I don't miss Anon 7:29's point. For him or her, excitement about the inauguration is very much about politics and that will, of course, make it difficult for the event to be an occasion of unity for those who disagree.

Posted by: Rick Esenberg | Jan 20, 2009 9:25:27 AM

P.S. - get off my lawn, you kids!

Posted by: a | Jan 20, 2009 8:43:48 AM

What you and Paul are missing is that a great many people are truly and quite rationally elated with this transition. A large majority not only were unhappy with Bush but believed, correctly, that his presidency has been disastrous - certainly the worst since Nixon and even worse along many reasonable measures. For the first time in a very long time a true urban dweller has been elected president - an intellectual, a pragmatist, a "yankee," and, though it may not have surprised you, an African American.

A great many of us feel like celebrating. I'm sorry if some folks don't like that. What I resent is the implication that we, the celebrators, are caught up in some sort of unreflective, ideological fervor. We're not naive enough to think there won't be bumps in the road or that Obama will be able to solve all of the problems Bush has had a hand in creating. We are indeed "healthy skeptics," but we are at the very same time hopeful for better days. Skepticism and pragmatism are, contra Bush and just about every other elected Republican, the sine qua non of the Obama approach. I fail to see what's wrong with celebrating this hope and our patriotism.

(Indeed, after the spectacle of this and the past few Republican National Conventions, not to mention the fall's McCain and Palin rallies, with their knee-jerk, infantile version of patriotism as giving into fear and authority on full display, I find it bizarre to train one's sights on people showing up to celebrate an undeniably historic inauguration.)

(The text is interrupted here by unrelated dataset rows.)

First-principles data

Q: What does DFT-PBEsol give for the cubic TiMo3 (110) surface (space group Fm-3m, cubic) (8.8 Å film)?
A: The E_vac − E_F is 4.5 eV.

Task: estimate the HSEsol result for the monoclinic Au2Ag7Ga2 (010) surface (space group C2/m, monoclinic) (4.0 Å film).
Answer: E_vac − E_F 4.2 eV

Task: estimate the hybrid DFT (HSE06) result for the (100) surface of La4GaSb (space group C2/c) (12.3 Å film).
Answer: E_vac − E_F 2.6 eV

Q: What does mBEEF give for the (001) surface of Hf2BN (space group Cmcm) (9.5 Å film)?
A: The E_vac − E_F is 3.6 eV.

DFT results

BEEF-vdW gives the (1 1 0) facet of ordered SnAs0.8P0.2 (No. 139) (slab thickness = 11.3 Å) (remark: doubtful: it includes the strain energy of another functional's geometry) a surface energy σ of 0.31 J/m^2.
DFT (PBEsol) gives Sn2SiGe2 (P1) (remark: doubtful: the average over energy may be far from the value at the Fermi level itself, and can even change the other way) a density of electronic states g(E) within roughly 0.4 eV on either side of the Fermi level of 0.103 states/eV per atom.
PBEsol+SOC gives Cl6KNaPu (No. 8) a highest spin moment of any atom of 3.837 Bohr magnetons and a maximum magnitude of the site-projected orbital moment of 2.926 Bohr magnetons.
hybrid DFT (HSE06) predicts that Ca2OS5Ti2 (No. 42) has a V/N of 18.5 Å3/atom.
DFT (r2SCAN) predicts that the (11-20) facet of HgS2Zr (No. 166) (slab thickness = 3.6 Å) has an electron affinity χ of 4.67 eV.
hybrid DFT (HSE06) predicts that a P-on-In substitution in thortveitite-type indium germanate (No. 12) (site fraction 1/6) has a theoretical largest energy gap near the Fermi level of 2.794 eV and a theoretical HOMO-LUMO energy gap ΔEHL of 2.794 eV. In experiments on undoped In2Ge2O7 (C2/m), the band gap is 4.43 eV.
HSE12 gives the (1 0 0) facet of CS5Y5 (No. 12) (slab thickness = 11.5 Å) a density of electronic states g(E) within roughly 0.2 eV on either side of the Fermi level of 0.170 states/eV per atom.
hybrid DFT (HSE06) gives a Ge-on-Bi substitution in BiLaRb2Se4 (No. 10) (site fraction 1/4) a unit-cell edge length a of 7.538 Å, a lattice parameter b of 4.355 Å, a c of 8.368 Å, a mean distance between the dopant and its 6 nearest neighbours of 2.787 Å and a change in cell volume per atom of -1.524 %.
DFT (PBEsol) gives the (1 0 0) facet of strontium cobalt tungstate (No. 87) (slab thickness = 8.3 Å) (remark: not the ground state) a theoretical E_gap of 0.00 eV.
r²SCAN+D3(BJ)-ATM gives a Se-on-S substitution in AuRbS2Zn (No. 12) (site fraction 1/12) a substitutional energy of 0.30 eV.
DFT (r2SCAN) predicts that Hf4N7Ti3 (No. 160) has a unit-cell edge length a of 3.129 Å and a c of 53.21 Å.
hybrid DFT (HSE06) predicts that Hf4NiSi (No. 124) has a density of electronic states g(E) within roughly 0.4 eV on either side of the Fermi level of 0.677 states/eV per atom.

Posted by: anon | Jan 20, 2009 7:29:22 AM

I don't understand how his election shows that you are correct. It is true that we now have a black president. But your claim was that the election of a black president was not *surprising*, and the reason you gave was that an African-American entertainer has great popularity in the United States. The United States has had popular and prominent African-American entertainers for many, many years. They have certainly shaped public attitudes, often for the better. But I find it ignorant, perhaps willfully so, of the history of this country to suggest that the existence of African-American entertainers implies that people are willing to elect a black person as president. I honestly have nothing else to add to this conversation if you cannot understand the difference between a white person accepting a black person as an entertainer and a white person accepting a black person as the leader of this country.

Finally, I think the best way to judge whether something is surprising is to see whether people were surprised. You, with your belief that the presence of black entertainers means that we have--what, achieved racial equality?--may not have been surprised. But lots and lots of people were.

Posted by: I'm done. | Jan 19, 2009 6:04:22 PM

I wouldn't minimize cultural icons as shapers of public attitudes. Jackie Robinson, Bill Cosby and many others taught the larger society something about race and the public's attitude toward them reflected those lessons. In any event, since Obama won, I guess I was, you know, right.

Posted by: Rick Esenberg | Jan 19, 2009 5:22:04 PM

And yeah, good point about Oprah. Actually, it's surprising we didn't have a black president *sooner*--I mean, the Cosby Show was the top-ranked TV show for *years*!

Posted by: And How About That Jackie Robinson? | Jan 19, 2009 5:04:50 PM

Actually I think it was more like: keep that crap in perspective.

Posted by: Rick Esenberg | Jan 19, 2009 3:38:57 PM

Great point, Rick! To all of those feeling hopeful and excited about our country's future, you heard it here first: cut that crap out.